Let me know if you have more questions.

cxw-droid commented 3 years ago

Thanks for your quick response.

I tested the code using sh scripts/meta/cora_meta.sh on dataset cora. I tested at different ptb_rate. The test results are as follows,

ptb_rate -> accuracy 0.05 → 0.8295 0.10 → 0.7822 0.15 → 0.7631 0.2 → 0.5739 0.25 → 0.5282

It seems the accuracy at ptb_rate 0.2 and 0.25 drops significantly and is much lower than expected. I changed only the ptb_rate in the shell script to run the test.

ChandlerBang commented 3 years ago

Hi, thanks for the feedback!

I just found that the hyper-parameters provided in the cora-meta scripts are not exactly the same as those used in the experiments. Please change lr=1e-3 to lr=5e-4 and epoch=400 to epoch=1000. I have also updated them in the script.

ChandlerBang commented 3 years ago

Btw, below are the results I got for cora-meta: (for one seed) 0.05 -> 0.8300 0.10 -> 0.7943 0.15 -> 0.7606 0.20 -> 0.7369 0.25 -> 0.6942

cxw-droid commented 3 years ago

Thanks, I got a similar result.

But when I tried with a couple of different seeds, the results were 0.02~0.03 lower for ptb_rate 0.2 and 0.25. Do you have the code/script to run multiple rounds of tests to get the mean and std of the accuracy?

ChandlerBang commented 3 years ago

Hi,

1) It could happen that some results are lower because the variance is relatively higher than other perturbation rates. I would suggest to run more seeds.

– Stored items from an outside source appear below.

DFT results

A neutral C vacancy in cubic HfC [Fm-3m] was studied in PBEsol on r2SCAN geometries (remark: not checked against measurements), where its formation energy referenced to diamond equals 1.22 eV.
Within r2SCAN+rVV10 with HSE06 band edges, Cd-site Ru in hexagonal CdSe (chemical potentials referenced to the elemental phases) (remark: not checked against measurements) is found to have a formation energy for EF in the middle of the band gap of 3.13 eV and an equilibrium charge state for a mid-gap Fermi level of 1 e.
Mo(C6H6)2 adsorbed on Si(100)-(2×1), with one H on each dimer atom (coverage 0.85 per nm², intact) was studied in HSE06-D3//r2SCAN+rVV10 (remark: not checked against measurements; the gap nearly closes, so it's sensitive to the cell and method), where its binding energy to the surface (negative if bound) equals -0.71 eV.
A surface N atom (bonded to 4 Ga; 2.6 Å below the surface's top heavy atom; one of 6 alike) of GaN(10-10) with coadsorbed OH and H, one on each first-layer Ga and N atom, respectively was studied in r2SCAN on r2SCAN+rVV10 geometries, where its ground-state QTAIM charge of N equals -1.61 e and its final-state Bader charge of N, including the core-hole charge equals -1.34 e.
compound & space group & system & theory & remark & result \\
\hline
IrCo$_9$ & #187 & Ni at the Co position (site 4 of 5), 11.1% Ni & DFT-PBEsol & - & lattice constant a 2.519 Å; lattice constant c 19.91 Å; mean distance from the doped site to its 12 nearest neighbours 2.485 Å; change in volume per atom 0.109 % \\
Cs2TlCl5 & I4mm & (100) surface, 15.4 Å film & DFT (LDA) & - & calculated band gap 2.33 eV \\
Nb4Si3 & I4/mmm & - & SevenNet-l3i5 (machine-learned potential) & - & volume 16.3 Å³ per atom \\
Sr$_3$Bi$_2$ & #167 & neutral H interstitial, 30-atom cell, Bi-rich & r²SCAN+rVV10 & doubtful: it includes the strain energy of another functional's geometry & formation energy 0.76 eV \\
Hf$_6$MnAs$_2$ & #189 & P at the As position, 1 in 6 & DFT (LDA) & - & density of states within about 0.4 eV of the Fermi level 0.918 states/eV per atom; spin polarisation near the Fermi level -0.25 %; net spin moment of the cell 1.788 μB; largest spin moment on one atom 0.446 μB \\
RbScTl$_2$I$_6$ & #146 & Mg at the Tl position (site 1 of 2), 1 in 6 & DFT-r2SCAN & - & mean distance from the doped site to its 6 nearest neighbours 3.025 Å; change in volume per atom -5.466 % \\
Y$_5$Te & - & (110)-oriented film, about 13 Å thick, with Sc for the outermost Y & DFT-PBEsol & - & mean distance to the nearest neighbour 3.174 Å; height between the outermost atoms 11.07 Å; distance from a replaced site to the nearest atom of the rest of the film 2.920 Å \\
LaRh2P2 & P3221 & - & HSE12 & - & density of states within about 0.4 eV of the Fermi level 0.423 states/eV per atom \\
BaPd$_4$Bi$_2$ & #136 & Pb at the Bi position, 1 in 8 & DFT-r2SCAN & - & substitution energy 0.15 eV \\
AuCu$_5$Ga$_2$ & #139 & neutral Cu antisite on the Ga site, 32-atom cell, from the pure elements & PET-OMAD-S (machine-learned potential) & - & formation energy 0.33 eV \\
CoNi$_2$Cu & #139 & - & EAM (force field) & - & shear modulus (Hill average) 75.61 GPa; Young's modulus (Hill average) 197.2 GPa; elastic constant C11 223.9 GPa; elastic constant C12 139.7 GPa; elastic constant C13 140.1 GPa; elastic constant C33 223.6 GPa \\
Pb$_4$STe$_2$Se & #139 & - & r²SCANh & doubtful: it includes the strain energy of another functional's geometry & energy of mixing from Pb4STe3 and Pb4SSe3 in the P4/mmm structure 8.171 meV/atom \\
Rh$_4$NiZn & - & (100)-oriented film, about 13 Å thick (on the ordered crystal's own axes), with Fe for the outermost Ni & DFT-HSE06 & - & calculated band gap 0.00 eV \\
β-UCdO$_4$ & - & neutral U antisite on the Cd site, 24-atom cell, from the pure elements & DFT-HSE06 & doubtful: it includes the strain energy of another functional's geometry & formation energy -7.86 eV \\
Ba$_2$Zn$_2$GeSn & #187 & Bi at the Sn position, 1 in 4 & DFT-HSE06 & - & density of states within about 0.4 eV of the Fermi level 0.332 states/eV per atom \\
Zr2AuB2 & Cmmm & (110) surface, 6.1 Å film & DFT-r2SCAN & - & work function 3.16 eV \\
Ni3ZnAl2 & P4/mmm & Pb substituting for Al, 1 in 8 & r²SCAN+SOC & - & density of states within about 0.4 eV of the Fermi level 0.487 states/eV per atom \\
YSc$_2$Cu & #63 & (110) face, 12.7 Å film & DFT-PBEsol & - & work function 3.34 eV \\
Pb3SnO6 & R-3 & (11-20) surface, 5.9 Å film & HSEsol & - & calculated smallest direct gap 2.561 eV \\
SrUO4 & R-3m & (11-20) surface, 3.9 Å film & DFT-r2SCAN & - & ionization energy 5.12 eV \\
Ti$_5$PtZn$_2$ & #12 & In at the Zn position, 1 in 8 & DFT-r2SCAN & - & substitution energy 0.09 eV \\
Si4C3Ge & Pmm2 & N substituting for C (site 2 of 2), 1 in 12 & DFT-r2SCAN & - & density of states within about 0.4 eV of the Fermi level 0.084 states/eV per atom \\
LiCu2TaSe4 & P-42m & - & DFT-PBEsol & - & elastic constant C44 5.03 GPa; Poisson's ratio (Hill average) 0.268 \\
CaYPd$_5$Ge$_2$ & #123 & As at the Ge position, 1 in 8 & MACE-MPA-0 (machine-learned potential) & - & substitution energy -0.21 eV \\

2) I cannot find the script now but it basically running the given command for 10 times (note that all the experiments are evaluated under seeds from 10 to 19). The python script does something like this

# filename: run.py
import os 
seeds = list(range(10, 20))
for seed in seeds:
    command = "python train.py --dataset cora --seed %s" %seed
    os.system(command)

Then you run

python run.py >> cora.out

Thecora.out file stores all the output from the program and we can simply write a script to extract the lines with the string "Test set results:" and obtain the results to calculate the mean/std.